At Westwego, the Jefferson Performing Arts Society is offering a rousing revival of the rock opera Jesus Christ Superstar. The play first opened in New York City in 1971 and, Lord knows, it's made the rounds since then. The music was written by Andrew Lloyd Webber and the lyrics by Tim Rice, but the concept is credited to the show's original director, Tom O'Horgan, who was associated with the pioneering La Mama Theater Company of New York (which, by the way, is still going strong).
At any rate, if the title of the show sounds provocative, don't worry, it was meant to. In fact, Rice and Webber despaired of finding a producer for so weird a handling of the Passion. Only after they recorded an album of the music -- that became a bestseller -- did they finally get the play onstage.
I have to admit that I find my eyes rolling when I hear the words "Jesus Christ Superstar," and my teeth start grinding as well when I hear the famous fanfare that goes with those words. To me, equating Jesus Christ with a pop celebrity seems cheesy and lame. Oh well, "shock the bourgeois" was the war cry of bohemia from the get-go. Judging by the enthusiastic audience in Westwego, I am the last bourgeois still to be shocked by this shocker.
Now, in fairness, the shock is limited to the play's title and title song. Otherwise, Jesus Christ Superstar is a straightforward pop retelling of the gospel -- provided, that is, you make allowances for some odd twists, like the punk-rock/glitter number by a bare-chested Herod (Gary Rucker), drowning in a sea of pink-clad cuties.
Director and choreographer Alton Geno clearly relishes the strongly rhythmic score. He has his cast strut a thin line between grotesque tragedy and bouncy, good old-time religion. There is much ensemble dancing, which isn't overly fussy but is a great deal of fun.
Among the standouts in the poised and strong-voiced cast are Michael Patrick Burgess as an emotional Jesus, Vatican Lokey as an embittered Judas, Stacy Taliancich as a dignified Mary Magdalene and Randy Cheramie as a formidable Caiaphas. Dennis Assaf did his usual fine job conducting the JPAS Broadway Pit Band.

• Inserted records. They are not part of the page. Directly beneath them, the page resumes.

Learned estimates of DFT results for known or invented materials.

Calculations on In0.6875Ga0.3125As0.1875Sb0.8125/AlSb on GaSb(001) with ML-HSE06 + SOC (remark: this method failed a lab check) yield a hole barrier from the first layer into the second of 0.5 eV.
With ML-HSE06 + SOC, we obtain for Ge/AlP on Al0.375Ga0.625As0.75P0.25(110) (remark: this method failed a lab check) a hole barrier from the first layer into the second of 1.7 eV.
Calculations on GaSb/Zn0.5625Mg0.4375Te on Zn0.125Cd0.875Se(001) with ML-HSE06 + SOC (remark: this method failed a lab check) yield a hole barrier from the first layer into the second of 1.1 eV.
With ML-HSE06 + SOC, we obtain for the In₀.₅Ga₀.₅As/In₀.₅₆₂₅Al₀.₄₃₇₅As interface, strained to GaAs (001) (remark: this method failed a lab check) a hole barrier from the first layer into the second of 0.2 eV.
With ML-HSE06 + SOC, we obtain for the In₀.₁₂₅Ga₀.₈₇₅As₀.₈₇₅P₀.₁₂₅/GaAs₀.₃₁₂₅P₀.₆₈₇₅ interface, strained to GaP (001) (remark: this method failed a lab check) a hole barrier from the first layer into the second of 0.4 eV.
Calculations on MgS0.9375Te0.0625/GaAs0.75P0.25 on GaAs(001) with ML-HSE06 + SOC (remark: this method failed a lab check) yield a hole barrier from the first layer into the second of -1.7 eV.
Calculations on the GaAs₀.₇₅P₀.₂₅/In₀.₁₂₅Al₀.₈₇₅P interface, strained to GaP (110) with ML-HSE06 + SOC (remark: this method failed a lab check) yield a hole barrier from the first layer into the second of 1.0 eV.
Calculations on the InP/Hg₀.₆₂₅Zn₀.₃₇₅Se interface, strained to InP (001) with ML-HSE06 + SOC (remark: this method failed a lab check) yield a hole barrier from the first layer into the second of -0.1 eV.
With ML-HSE06 + SOC, we obtain for AlAs0.6875P0.3125/Zn0.1875Cd0.8125S on GaAs(001) (remark: this method failed a lab check) a hole barrier from the first layer into the second of 0.9 eV.
Calculations on the Hg₀.₁₈₇₅Mg₀.₈₁₂₅Se/InAs₀.₂₅P₀.₇₅ interface, strained to InP (001) with ML-HSE06 + SOC (remark: this method failed a lab check) yield a hole barrier from the first layer into the second of -1.0 eV.
With ML-HSE06 + SOC, we obtain for the Si₀.₉₃₇₅Ge₀.₀₆₂₅/In₀.₄₃₇₅Al₀.₀₆₂₅Ga₀.₅P interface, strained to Si₀.₇₅Ge₀.₂₅ (001) (remark: this method failed a lab check) a hole barrier from the first layer into the second of 0.1 eV.
Calculations on the Zn₀.₈₇₅Cd₀.₁₂₅Se/AlP₀.₆₈₇₅Sb₀.₃₁₂₅ interface, strained to GaAs (001) with ML-HSE06 + SOC (remark: this method failed a lab check) yield a hole barrier from the first layer into the second of -0.8 eV.
Calculations on the Si₀.₅₆₂₅Ge₀.₄₃₇₅/Si₀.₃₁₂₅Ge₀.₆₈₇₅ interface, strained to Zn₀.₉₃₇₅Cd₀.₀₆₂₅Se (110) with ML-HSE06 + SOC (remark: this method failed a lab check) yield a hole barrier from the first layer into the second of -0.2 eV.
With ML-HSE06 + SOC, we obtain for the Cd₀.₃₇₅Mg₀.₆₂₅Te/Hg₀.₃₇₅Cd₀.₆₂₅Te interface, strained to CdTe (110) (remark: this method failed a lab check) a hole barrier from the first layer into the second of -0.6 eV.
With ML-HSE06 + SOC, we obtain for the GaAs₀.₃₁₂₅Sb₀.₆₈₇₅/In₀.₆₂₅Al₀.₁₈₇₅Ga₀.₁₈₇₅As interface, strained to In₀.₆₂₅Al₀.₃₇₅As (001) (remark: this method failed a lab check) a hole barrier from the first layer into the second of 0.6 eV.
With ML-HSE06 + SOC, we obtain for the Hg₀.₃₁₂₅Mg₀.₆₈₇₅S/In₀.₅Al₀.₅As interface, strained to InP (001) (remark: this method failed a lab check) a hole barrier from the first layer into the second of -1.3 eV.
Calculations on the Si₀.₈₄₃₇₅Ge₀.₁₅₆₂₅/Ge interface, strained to Ge (001) with ML-HSE06 + SOC (remark: this method failed a lab check) yield a hole barrier from the first layer into the second of -0.4 eV.
With ML-HSE06 + SOC, we obtain for In0.3125Ga0.6875As/In0.375Al0.3125Ga0.3125As on InP(110) (remark: this method failed a lab check) a hole barrier from the first layer into the second of 0.2 eV.
With ML-HSE06 + SOC, we obtain for the ZnS₀.₀₆₂₅Se₀.₉₃₇₅/Zn₀.₇₅Mg₀.₂₅Te interface, strained to GaAs (110) (remark: this method failed a lab check) a hole barrier from the first layer into the second of -1.2 eV.
With ML-HSE06 + SOC, we obtain for the Al₀.₈₇₅Ga₀.₁₂₅Sb/Al₀.₆₂₅Ga₀.₃₇₅Sb interface, strained to InP (001) (remark: this method failed a lab check) a hole barrier from the first layer into the second of -0.1 eV.
Calculations on the Al₀.₀₆₂₅Ga₀.₉₃₇₅As₀.₆₂₅P₀.₃₇₅/Al₀.₁₈₇₅Ga₀.₈₁₂₅As interface, strained to Al₀.₃₁₂₅Ga₀.₆₈₇₅P (110) with ML-HSE06 + SOC (remark: this method failed a lab check) yield a hole barrier from the first layer into the second of -0.2 eV.
With ML-HSE06 + SOC, we obtain for the GaAs₀.₇₅P₀.₂₅/In₀.₃₁₂₅Al₀.₆₈₇₅As interface, strained to InP (001) (remark: this method failed a lab check) a hole barrier from the first layer into the second of 0.4 eV.
Calculations on the Si₀.₂₁₈₇₅Ge₀.₇₈₁₂₅/Si interface, strained to Si₀.₉₆₈₇₅Sn₀.₀₃₁₂₅ (001) with ML-HSE06 + SOC (remark: this method failed a lab check) yield a hole barrier from the first layer into the second of 0.8 eV.
With ML-HSE06 + SOC, we obtain for In0.5Ga0.5As0.5625P0.4375/In0.0625Al0.375Ga0.5625As on InP(001) (remark: this method failed a lab check) a hole barrier from the first layer into the second of -0.1 eV.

Over at Minicapelli's, the Shine Theater Company recently offered Starcrossed, an original entertainment written and directed by Christian Bordelon. Starcrossed was called a play in the playbill, but that may be stretching things. Actually, it was an evening of skits, united by the theme of love. In fact, one of the personae was a lanky Cupid with a pair of large, white, moth-eaten wings. Cupid often appeared at the end of a skit in order to provide a moral of sorts.

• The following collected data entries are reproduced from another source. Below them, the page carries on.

{"formula": "TiO₂-Ta₂O₅-SiO₂ glass (22 mol% Ta₂O₅ and 22 mol% SiO₂, balance TiO₂)", "xc": "an ML model of a learned potential", "density (d) [g/cc]": 4.9}
{"formula": "Si₀.₅₂Sc₀.₃₆Al₀.₁₂O₁.₁₉N₀.₃₈ glass", "xc": "an ML model of a learned potential", "density (d) [g/cc]": 3.0}
{"formula": "amorphous Si63Mg28Ti9 oxynitride with 31% N", "xc": "an ML model of a learned potential", "density (d) [g/cc]": 2.8}
{"formula": "SiO₂-Ta₂O₅-Y₂O₃ glass (27.3 mol% Ta₂O₅ and 2.6 mol% Y₂O₃, balance SiO₂)", "xc": "an ML model of a learned potential", "density (d) [g/cc]": 4.3}
{"formula": "As₃₉S₂₇Te₂₁Ga₁₃ glass", "xc": "an ML model of a learned potential", "density (d) [g/cc]": 4.4}
{"formula": "As₃₃Se₂₉Li₂₅Si₁₃ glass", "xc": "an ML model of a learned potential", "density (d) [g/cc]": 3.8}
{"formula": "Ge₄₃S₄₂Te₁₂Sb₃ glass", "xc": "an ML model of a learned potential", "density (d) [g/cc]": 4.0}
{"formula": "Ta₂O₅/La₂O₃-doped SiO₂ glass (17 mol% Ta₂O₅ and 4.2 mol% La₂O₃)", "xc": "an ML model of a learned potential", "density (d) [g/cc]": 3.9}
{"formula": "amorphous La56Ga44 oxynitride with 24% N", "xc": "an ML model of a learned potential", "density (d) [g/cc]": 5.5}
{"formula": "Ge₅₆Se₃₂Si₁₂ glass", "xc": "an ML model of a learned potential", "density (d) [g/cc]": 4.4}
{"formula": "SiO₂-MgO glass (26 mol% MgO, balance SiO₂)", "xc": "an ML model of a learned potential", "density (d) [g/cc]": 2.3}
{"formula": "La₂O₃-doped SiO₂ glass (9.3 mol% La₂O₃)", "xc": "an ML model of a learned potential", "density (d) [g/cc]": 2.9}
{"formula": "MgO-Al₂O₃-La₂O₃-SiO₂ glass (22.5 mol% Al₂O₃, 9.9 mol% La₂O₃ and 4 mol% SiO₂, balance MgO)", "xc": "an ML model of a learned potential", "density (d) [g/cc]": 3.6}
{"formula": "amorphous La42Al41Ta17 oxide", "xc": "an ML model of a learned potential", "density (d) [g/cc]": 5.6}
{"formula": "Te₇₄As₁₄Si₁₂ glass", "xc": "an ML model of a learned potential", "density (d) [g/cc]": 5.2}
{"formula": "MgO-SiO₂-Al₂O₃ glass (41.5 mol% SiO₂ and 9.3 mol% Al₂O₃, balance MgO)", "xc": "an ML model of a learned potential", "density (d) [g/cc]": 2.7}
{"formula": "amorphous Ge35As14Si51", "xc": "an ML model of a learned potential", "density (d) [g/cc]": 4.2}
{"formula": "SiO₂-La₂O₃-TiO₂ glass (21.2 mol% La₂O₃ and 6.1 mol% TiO₂, balance SiO₂)", "xc": "an ML model of a learned potential", "density (d) [g/cc]": 3.8}
{"formula": "amorphous Ge16Si22S52Te10", "xc": "an ML model of a learned potential", "density (d) [g/cc]": 2.5}
{"formula": "Te₄₁Ge₂₆Ga₁₇Se₁₆ glass", "xc": "an ML model of a learned potential", "density (d) [g/cc]": 5.1}
{"formula": "Al₂O₃-TiO₂-GeO₂ glass (33.3 mol% Al₂O₃ and 21.3 mol% GeO₂, balance TiO₂)", "xc": "an ML model of a learned potential", "density (d) [g/cc]": 3.6}
{"formula": "S₇₂Si₁₄Sb₁₄ glass", "xc": "an ML model of a learned potential", "density (d) [g/cc]": 2.6}
{"formula": "SiO₂-La₂O₃-MgO-Al₂O₃ glass (23.2 mol% MgO, 18.1 mol% La₂O₃ and 11 mol% Al₂O₃, balance SiO₂)", "xc": "an ML model of a learned potential", "density (d) [g/cc]": 3.9}
{"formula": "amorphous Si17As9S74", "xc": "an ML model of a learned potential", "density (d) [g/cc]": 2.0}
{"formula": "Te₃₂Sb₃₁Si₂₈S₉ glass", "xc": "an ML model of a learned potential", "density (d) [g/cc]": 4.6}
{"formula": "S₅₀Ge₃₈Al₁₂ glass", "xc": "an ML model of a learned potential", "density (d) [g/cc]": 3.3}
{"formula": "SiO₂-Al₂O₃-Y₂O₃ glass (17.2 mol% Al₂O₃ and 10.2 mol% Y₂O₃, balance SiO₂)", "xc": "an ML model of a learned potential", "density (d) [g/cc]": 2.8}
{"formula": "Mg₀.₃₇Sr₀.₃₃Si₀.₃O₀.₉₃N₀.₂₅ glass", "xc": "an ML model of a learned potential", "density (d) [g/cc]": 3.5}
{"formula": "Si₀.₅Ta₀.₂₂Sc₀.₂₂Ti₀.₀₆O₁.₆₉N₀.₂₁ glass", "xc": "an ML model of a learned potential", "density (d) [g/cc]": 4.0}
{"formula": "amorphous Sc43Sn34Se23 oxide", "xc": "an ML model of a learned potential", "density (d) [g/cc]": 4.2}
{"formula": "Te₉₀Al₆Sb₄ glass", "xc": "an ML model of a learned potential", "density (d) [g/cc]": 5.7}
{"formula": "amorphous As21Te79", "xc": "an ML model of a learned potential", "density (d) [g/cc]": 5.7}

The entertainment began with two scenes about scientists. In the first scene, the scientists -- a man and a woman-- wore lab coats and argued about the relative superiority of the sexes. Curiously, the men in the audience seemed neutral, or at least silent, on this issue, but the women in the audience reacted with strong vocal support for the sisterhood.
In the second scene, the scientists did not wear lab coats; they wore loin cloths. They were, in fact, cavemen, but scientists nonetheless. At least one was; he discovered fire, right there in front of our eyes. His caveman colleagues were dutifully impressed. However, they shooed his cave wife away in a flurry of antediluvian macho belligerence.
From there on, we witnessed a Whitman's Sampler of sketches about the battle of the sexes. These ranged from a girl and a guy meeting on a park bench to a wife who wanted cuddles, "but no sex, tonight, please, honey." Although the haggling couples were as far away as ancient Egypt, most were contemporary and familiar. The male gender, in fact, often displayed such a lockerroom attitude you couldn't help rooting for the fair sex -- even if it meant "cuddling" all night.
In addition to the live sketches, there were two comic video segments. And, after intermission, a few of the sketches went for sentiment rather than humor. If, on the downside, the show was uneven and a bit long, then on the upside it had an unpretentious charm. A tip of the hat to a game cast: Christina Cuenca, Andy McNeil, William Fanning Schneider, Shannon Gildea, Tom Hassinger, Jamie Choina, Louis Rover, Rose Marie Sand and Barry Lemoine.